CSV files

Da_Elf · Post by **Da_Elf** » Mon Feb 16, 2015 2:01 pm

Ok this might be really simple bt i just cant figure it out

lets say i have this information in my csv file for userid, name, descripion

1,"Bob Hope","He was short,tall,wide and funny"

when i import it and start using comma as itemDelimiter my problem is the commas inside of the ""

Da_Elf · Post by **Da_Elf** » Mon Feb 16, 2015 2:18 pm

to further screw with me i just noticed that some of the entries have line breaks in them when i opened the csv into excel.

like line 4 column b might have

This is some text
then more text, and more text.

when opening it in notepad i only saw that it was "This is some text then more text, and more text." it didnt show the line break

so basically i guess i need it to ignore line the line breaks and commas inside of the ""

Your task
According to the forum thread on CSV files, which character did Da_Elf start using as the itemDelimiter?

Extracted records
Calculated properties

formula; space group; case; functional; result; experiment
Na4Br3F; #221; -; PBEsol+D3(BJ); bulk modulus B0 28 GPa; -
K2LiTlI4; #10; -; HSE; computed Eg 3.93 eV; -
Mn2FePb; #123; -; BEEF-vdW; lowest zone-centre optic mode frequency (negative when imaginary) 105.9 1/cm; -
AgBSe2; #9; -; HSE; computed Eg 1.85 eV; -
Ge2Si; #119; +1.5% shear strain between [001] and [110]; r²SCAN; computed lowest direct bandgap 0.652 eV; -
YAl3Hf2N4; #8; -; r2SCAN+D3(BJ); heat of formation -1.15 eV/atom; -
Cu2GaAsSe4; #121; -; r²SCAN; heat of formation -0.27 eV/atom; -
Rb2ZnGeSe4; I-42m; -3% biaxial strain in the (100) plane; r²SCAN; "ΔE vs. the undeformed cell 11.12 meV per atom; average in-plane stress (tensile positive) -2.178 GPa"; -
Sc4FeRu3; #229; -; MACE-MPA-0 (machine-learned potential); bulk modulus B0 133 GPa; -
MnP-type platinum monogermanide; -; -0.75% biaxial strain in the (100) plane; r²SCAN; cell volume per atom 16.3 Å³/atom; unstrained PtGe (Pnma): volume 16.14 Å³/atom (diffraction)
Cs2ScAlTe4; #5; +1% biaxial strain in the (001) plane; GGA-PBEsol; "ΔE vs. the undeformed cell 0.575 meV per atom; average in-plane stress (tensile positive) 0.218 GPa"; -
TiGe; #63; on the lattice of ZrGe; TM; "mean density of states in a window of roughly ±0.2 eV centred on EF 0.648 states/eV per atom; mean carrier speed at the Fermi energy 2.452 10⁵ m/s"; -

First-principles data

At the r2SCAN level, a dilute Al solute in chalcopyrite CuInSe2 in I-42d (remark: it replaces In; with a chemical potential of -1.78 eV for the replaced atom) shows a solution enthalpy referenced to the pure solute element of -2.46 eV.
At the r2SCAN level, the LiSrP(101̄1) surface in P6₃/mmc (terminated by a half layer of Sr over Li, from the bulk band edges) shows an ionization potential (IP) of 2.44 eV.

the polar Pca2₁ phase of Hf0.5Zr0.5O2 with 12.5 cat.% In and compensating vacancies on 3.12% of O sites (fully relaxed, single Hf14Zr14In4O62 SQS) was studied in r2SCAN+rVV10, where its effective coordination number of In equals 6.1, its mean bond length of In equals 2.182 Å, its effective coordination number of Hf equals 6.6, its mean bond length of Hf equals 2.128 Å, its effective coordination number of Zr equals 6.5 and its mean bond length of Zr equals 2.139 Å. Within r2SCAN+rVV10, polar o-HfO2 co-doped on the cation sublattice with In (12.5%) and Nb (12.5%) (fully relaxed, single Hf24In4Nb4O64 SQS) is found to have an effective coordination number of In of 6.5, a mean bond length of In of 2.191 Å, an effective coordination number of Hf of 6.7, a mean bond length of Hf of 2.129 Å, an effective coordination number of Nb of 6.4 and a mean bond length of Nb of 2.039 Å. Within r2SCAN+rVV10, monoclinic (P21/c) HfO2 with In on 6.25% of the cation sites and compensating vacancies on 1.56% of the O sites (stress-free, one quasi-random Hf30In2O63 cell) is found to have an effective coordination number of In of 6.0, a mean bond length of In of 2.168 Å, an effective coordination number of Hf of 6.7, a mean bond length of Hf of 2.124 Å, an effective coordination number of O of 3.4 and a mean bond length of O of 2.127 Å. Within r2SCAN+rVV10, the tetragonal (P42/nmc) phase of HfO2 doped with In on 6.25% of cation sites, with 1.56% of the O sites vacant for charge compensation (in-plane cell vectors of the polar phase's (111) plane scaled by -2% biaxial strain, own orientation of lowest energy, one special quasi-random Hf30In2O63 cell) (remark: the tetragonal cell is distorted, and is tetragonal only on average) is found to have an effective coordination number of In of 5.8, a mean bond length of In of 2.180 Å, an effective coordination number of Hf of 6.3, a mean bond length of Hf of 2.121 Å, an effective coordination number of O of 3.2 and a mean bond length of O of 2.125 Å.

DFT results

When AcGaN (space group R-3m) is calculated with r2SCAN, the magnetic moment is 0.0 μB per atom.
We ran r²SCAN+rVV10 on Co2Si (space group Pnma) and found that its magnetic moment is 0.5 μB per atom.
According to DFT-PBEsol, orthorhombic NiO4Zn2 (No. 74) has a volume of 10 Å³/atom.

DFT results

We ran HSE06 on CsY3O5 in Pnma and found that its formation energy is -3.25 eV/atom.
First-principles data

DFT (r2SCAN) gives a 2D sheet of HfSn3Te8 a work function φ of 5.5 eV.

DFT-PBEsol gives rock-salt CaSe a V/N of 25 Å³/atom.

DFT (r2SCAN) gives the (001) surface of Hf2Au (I4/mmm) (17.3 Å film) an average DOS within approximately ±0.2 eV of the Fermi level of 1.006 states/eV per atom.

LAK predicts that AlB3N3P(010) surface (Cm) (7.0 Å thick) (remark: doubtful: it includes the strain energy of another functional's geometry) has a surface energy γ of 1.1 J/m².

CHGNet 0.3.0 (machine-learned potential) gives CoNiF4 (Cmmm) (remark: without LO-TO splitting) a highest Γ-point phonon frequency of 393 1/cm.

PET-OMat-S+D3(BJ) (machine-learned potential) predicts that a Ba-on-K substitution in ordered K0.5Li0.5Ta0.5Nb0.5O3 (R3) (1/4 substitution) has a substitution energy E_sub of -1.9 eV.

DFT (LDA) gives O substituting for C (next to 2 Hf, 2 Nb and 2 Ta) in HfTaNb2C4 (Cmmm) (25% O) an average DOS within approximately ±0.4 eV of the Fermi level of 0.293 states/eV per atom.

DFT-PBE predicts that VWMoSi6(100) surface (Fmm2) (4.5 Å thick) has an average DOS within approximately ±0.2 eV of the Fermi level of 0.660 states/eV per atom.

In the lab, InN (wurtzite, P63mc) shows a bulk modulus of 144 GPa (X-ray diffraction). SevenNet-l3i5+D3(BJ) (machine-learned potential) predicts that InN (F-43m) has a bulk elastic modulus of 129 GPa.

PET-OMAD-S (machine-learned potential) predicts that Au3NbSeS3 (R3m) has a Voigt–Reuss–Hill shear modulus of 22.22 GPa, a VRH Young's modulus of 56.30 GPa and a highest Γ-point phonon frequency of the simulation cell of 378.0 1/cm.

DFT (LDA) predicts that TiNbO4(100) surface (Imm2) (3.9 Å thick) has a work function φ of 3.9 eV.

HSE06@PBE predicts that a 2D sheet of ordered InTe0.5Se0.5 (Cm) (2-layer slab) (remark: doubtful) has a VBM depth below vacuum of 5.5 eV.

Experiment gives LaSi2 (I41/amd) a density of 5.14 g/cm³ (X-ray). DFT (LDA) predicts that LaSi2 (Fddd) has a mass per unit volume of 5.219 g cm⁻³, a ⟨dNN⟩ of 2.600 Å and an avg. distance from La to its 12 NNs of 3.183 Å.

PET-OMat-S (machine-learned potential) gives Ga3Al2NP4 (R3m) a lowest zone-center optical phonon frequency (negative if imaginary) of 57.80 1/cm.

DFT-PBEsol gives ZrWO4 (Pc) (remark: doubtful: the cell and its end members may not have kept one structure) an energy relative to the composition-weighted average of ZrO2 and WO2 in their P21/c forms of 53.80 meV/atom.

LAK predicts that an As-on-O substitution (next to 5 Mg and 1 Zn) in ordered Mg0.8Zn0.2O (C2/m) (1/15 substitution) has a calculated largest gap near EF of 1.857 eV and a calculated occupied-unoccupied gap of 1.045 eV.

PET-OMat-S (machine-learned potential) gives Ga2B2Sb3P (Fmm2) a vL (polycrystal) of 4.883 km s⁻¹, a S-wave velocity of the polycrystalline material of 2.784 km s⁻¹ and a θD from the mean sound velocity of 331.2 K.

In the lab, NbN (phase not stated) shows a work function of 3.92 eV. optB88-vdW predicts that WC-type NbN(11-20) surface (10.2 Å thick) has a work function φ of 4.4 eV.

r2SCAN+rVV10 predicts that a neutral B vacancy (3-fold site) in B2CSe (R3m) (28-atom supercell, referenced to the pure elements) (remark: doubtful: it includes the strain energy of another functional's geometry) has a formation energy E_f of 2.9 eV.

SevenNet-l3i5+D3(BJ) (machine-learned potential) gives the (110) surface of rutile GeO2 (P42/mnm) (6.3 Å film) a surface energy γ of 1.0 J/m².

When Fe (Fm-3m) is measured, the volume is 11.58 Å³/atom (diffraction). DFT-PBEsol gives Fe (Fm-3m) (remark: doubtful) a V/N of 10 Å³/atom.

DFT-PBE predicts that ordered Sc0.6In0.4N(010) surface (Immm) (9.1 Å thick) has an EA of 2.7 eV.

DFT (r2SCAN) gives a P-on-Si substitution (site 1 of 3) in ordered Ge0.1Si0.9 (I-4) (1/27 substitution) a substitution energy E_sub of 0.3 eV.

DFT-PBEsol predicts that pyrite-type PtP2 has a calculated smallest direct gap of 1.556 eV.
Calculated properties

elementary step Al(CH₃)₃* → Al(CH₃)₂* + CH₃* on Mo(110) at an Br precoverage of 5.3 nm⁻², in-plane cell area 1.12 nm² by harmonic transition-state theory on rev-vdW-DF2 (remark: this method missed its lab check on clean surfaces' barriers; the layer rearranges into a higher form than its reference, and a lower one may exist; may be too fast, as any rise to the separated fragments isn't counted) => log10 of the reactive uptake coefficient at 300 °C, excluding site blocking by the layer 0.0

Computed values

When Fe4Si (I4/m) is calculated with r2SCAN meta-GGA, the atomic volume is 12 Å³ per atom.
When V4O9 (Pnma) is calculated with r2SCAN+U, the calculated band gap Eg is 0.0 eV.
We ran r2SCAN+rVV10 on CaSbS2I (C2/m) and found that its mass density is 4.14 g/cc, its energy relative to the most stable decomposition products is 25 meV atom⁻¹ and its crystal binding energy relative to isolated atoms is 3.72 eV/atom.
We ran r2SCAN+U on V2SiO5 (Fddd) and found that its mass density is 3.88 g/cc and its energy relative to the most stable decomposition products is -11 meV atom⁻¹.
When Y3Ni4As4 (Immm) is calculated with r2SCAN meta-GGA, the E_f is -1.0 eV/atom.
When defect chalcopyrite manganese gallium selenide is calculated with r2SCAN meta-GGA, the shear modulus G is 21 GPa and the E-modulus is 54 GPa.
We ran PBEsol+DMFT at 600 K with a fixed double counting, paramagnetic on MnCoAl5 (Cmcm) (double counting: fixed, bands: pbesol, kelvin: 600) and found that its band gap of the paramagnetic state from DMFT is 0.0 eV, its m*/m_band (DMFT) is 1.97, its DMFT Sommerfeld coefficient per mole of formula units is 12.7 mJ/(mol K²), its largest long-time local moment (z component, paramagnetic DMFT) is 1.19 μB and its largest equal-time local moment ⟨m_z²⟩^(1/2) from dynamical mean-field theory (DMFT) is 2.25 μB.
We ran PBEsol+DMFT at 600 K with a fixed double counting, paramagnetic on L12 Fe3Ga (double counting: fixed, bands: pbesol, kelvin: 600) and found that its band gap of the paramagnetic state from DMFT is 0.0 eV, its largest long-time local moment (z component, paramagnetic DMFT) is 1.74 μB and its largest equal-time local moment ⟨m_z²⟩^(1/2) from dynamical mean-field theory (DMFT) is 2.31 μB.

DFT results

Q: What does HSE06 hybrid DFT give for Ag1 Au1 K2 Se2 (Amm2)?
A: The theoretical band gap Eg is 0.60 eV.

Task: estimate the AM05 result for a Ni atom occupying a Si lattice site (NiSi) in α-FeSi₂ (site fraction 1/16) (remark: doubtful: it includes the strain energy of another functional's geometry).
Answer: substitution energy 0.63 eV

Q: What does HSEsol give for the Ag4 Au1 In1 (11-20) surface (P3m1) (5.9 Å thick layer)?
A: The theoretical band gap Eg is 0.00 eV.

Task: estimate the r2SCAN meta-GGA result for a neutral O vacancy (VO) (next to 3 Mg and 3 Ni) in Mg2 Ni1 O3 (P-3m1) (54-site supercell).
Answer: maximum local spin moment 1.667 μ_B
Calculated properties

Zn4Y3Si4 (space group Immm)
functional: r2SCAN
volume: 18.0 Å³ per atom

Ga29Mn6 (space group P-1), (01-1) face
functional: RPBE
adsorption energy of N by RPBE: -0.40 eV

Au9Si2O11N (space group P1)
functional: r2SCAN
shear modulus: 12 GPa
Young's modulus: 33 GPa

Ni4Mn (space group I4/m)
functional: PBEsol
density: 9.11 g/cm³
energy above competing phases: 31 meV/atom
states at Fermi level: 1.58 per eV per atom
Simulation summary

PBE run on hexagonal N2PbTi (P-6m2, hexagonal) finished: formation energy = 0.21 eV per atom
HSE03 run on AsSe3Sn, sheet, ΔL/L0 = +4.8% along the in-plane direction orthogonal to a shortest lattice vector, other dimensions clamped finished: theoretical smallest direct gap = 1.261 eV
PET-OMat-S (machine-learned potential) run on orthorhombic CoFe2NiPd2 (Amm2, orthorhombic) finished: formation energy = -0.03 eV per atom
LDA run on NaS (P63/mmc) finished: volume = 25.2 Å³ per atom; vs observed: NaS (R-3m): volume = 26.23 Å³/atom (diffraction)
WC run on orthorhombic HfMoN4Zr2 (Pmm2, orthorhombic) finished: density of states within about 0.2 eV of the Fermi level = 0.383 states/eV per atom
LDA run on ZrBeSi (P63/mmc), -1% biaxial strain in the (11-20) plane finished: volume = 13.8 Å³ per atom
HSE06@PBE run on monoclinic silica (C2, monoclinic), biaxially strained by +0.75% in the (001) plane finished: theoretical smallest direct gap = 7.419 eV; vs observed: unstrained SiO2 (P42/mnm): optical gap = 8.75 eV (single crystal, 290 K, optical absorption threshold)
PBEsol run on trigonal Hf2O6Sn (P-3m1, trigonal), at a pressure of 5 GPa finished: volume = 10.5 Å³ per atom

Solution to this task
The comma.